I have been thinking about it for quite sometime, that how much tendency we humans have to solve disputes and problems through military force, although being among “best of the creations” we have the capacity to rise above such means and use rationale, compassion and love in solving our problems.

Last week an article in New York Times It Takes a School, Not Missiles by Nicholas D. Kristof , made me ponder about it even more and in a way validated my long held instincts against wars. The writer shares the story of an American mountain climber Greg Mortenson who after a failed attempt on climbing K2, the second tallest mountain in the world, in 1993 was cared for by villagers from a tiny and poor village in the mountain’s valley. He was so obliged that he decided to pay them back by building a school in that village, although he didn’t have much means. Unable to raise enough funds through a non-profit he established, finally he ended up building the school selling his own valuable mountain climbing equipment. His selfless sacrifice and his act of love towards those poor villagers was rewarded by pouring of love towards him by the same villagers and not only that this idea worked so well that in a little over a decade he has been able to setup 80 or so schools in parts of Afghanistan and northern Pakistan. He enjoys the status of a celebrity in those areas, where anti-American sentiment is at its extreme. His school alumni, many of them women, have been instrumental in repudiating extremism and violence within their families and even reformed some former Talibans who now have given up violence and are teaching at these schools.

I have held and shared this view in my conversations with friends, since the onset of the war in 2001, that this was a wrong approach in tackling and rooting off extremism and terrorism in that area. With the cost of war in Iraq and Afghanistan climbing to over 1.5 trillion(in addition to hundreds of thousands of lives lost from both sides) and the outcome still as far, as it was 7 years ago, its time for the policymakers in Washington to step back and ponder their strategy. With a tiny fraction of this enormous cost, we could get a lot more tangible results as well as stability in the region, in addition to respect and good will for America.

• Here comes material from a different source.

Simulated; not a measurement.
{"formula": "La5ScMg4", "space_group": "P4/mmm", "property": "plasma frequency and Fermi velocity", "method": {"name": "r²SCAN", "program": "The DFT code and BoltzTraP2 26.3.1", "known_error": "In our tests on 28 metals, its plasma frequencies missed the measured ones by 13% in the median and were mostly too high, most of all in the magnets Fe and FeSn, at 1.7 and 2.6 times the measured."}, "notes": ["BoltzTraP2 interpolated the bands from 1143 irreducible k-points. The sums over the Fermi surface are at 300 K, without spin–orbit coupling. The plasma frequency is Drude's, unscreened. All electrons are taken to have one mean free path λ, which isn't calculated. Correlations that make electrons heavier are left out.", "These are the figures of the magnetic order that is given, and can change much with that order."], "caution": "The crystal's structure or ground state is in some doubt; see the notes after the results.", "structure": {"cell": {"a": 3.951, "c": 20.218}, "sites": [["La", "1a", 0, 0, 0], ["La", "2g", 0, 0, 0.1997], ["La", "2g", 0, 0, 0.3981], ["Sc", "1d", 0.5, 0.5, 0.5], ["Mg", "2h", 0.5, 0.5, 0.0993], ["Mg", "2h", 0.5, 0.5, 0.3004]], "relaxed_in": "r²SCAN", "starting_structure": "a calculated one from the Alexandria database"}, "values": {"plasma_frequency_eV": 2.71, "rms_fermi_velocity_1e5_m_per_s": 2.99, "resistivity_times_mean_free_path_1e-16_ohm_m2": 22.4, "lowest_plasma_frequency_eV": 1.76, "highest_plasma_frequency_eV": 3.07, "resistivity_times_mean_free_path_along_best_axis_1e-16_ohm_m2": 17.4, "resistivity_times_mean_free_path_along_worst_axis_1e-16_ohm_m2": 51.4, "spin_polarisation_of_current_percent": 5}, "ground_state": {"method": "r²SCAN", "program": "dft", "energy_above_hull_meV_per_atom": 26, "magnetic_order": "ferrimagnetic", "kind_of_order_is_decided_in_this_method": false}, "notes_on_the_results": {"notes": ["The plasma frequency is 3.07 eV in the ab plane and 1.76 along c, with a root mean square of 2.71.", "The resistivity times λ is 17.4 × 10⁻¹⁶ Ω m² in the ab plane and 51.4 along c, with a harmonic mean of 22.4.", "The mean plasma frequency is 1.96 eV for the majority spin and 1.87 eV for the minority spin, which add in squares. In these sums the two spins have 0.57 and 0.42 states per eV and atom, with root-mean-square velocities of 2.85 and 3.17 × 10⁵ m/s. With one relaxation time, the current's spin polarisation is 5%, in favour of the majority spin.", "The remaining notes are on the crystal's structure and ground state.", "The magnetic order is undecided, since the lowest states are too close to rank with confidence. DFT often gives a metal weak moments that the real one lacks, so this one's may not be real."]}, "run_times": {"this_property": ["r²SCAN single point with band energies, 10 runs (10 atoms, 324 k-points, spin-polarised): from 35 s (bands at 44 k-points) to 67 s (bands at 320 k-points) on 16 vCPUs (AMD EPYC), summing to 8.4 min.", "BoltzTraP2, band interpolation and Boltzmann transport, 5 runs (10 atoms, 19 bands): from 5 s (44 irreducible k-points) to 15 s (1,143 irreducible k-points) on 4 vCPUs (AMD EPYC), summing to 37 s.", "Together these used 2.3 vCPU-hours."]}}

Looking at the yearly world defense and military expenditure and the global economic slowdown we are facing, I was thinking is it worth it to spend such a big chunk of world GDP on something as lethal and useless as wars? Can’t we just learn to live and let live? Isn’t it cheaper if we can just get along ? When there are millions among us who don’t even know if they will have food on their tables when they go home, is it justified to splurge this much on weapons and wars? When will we be able to rise to our status as “best of the creations”?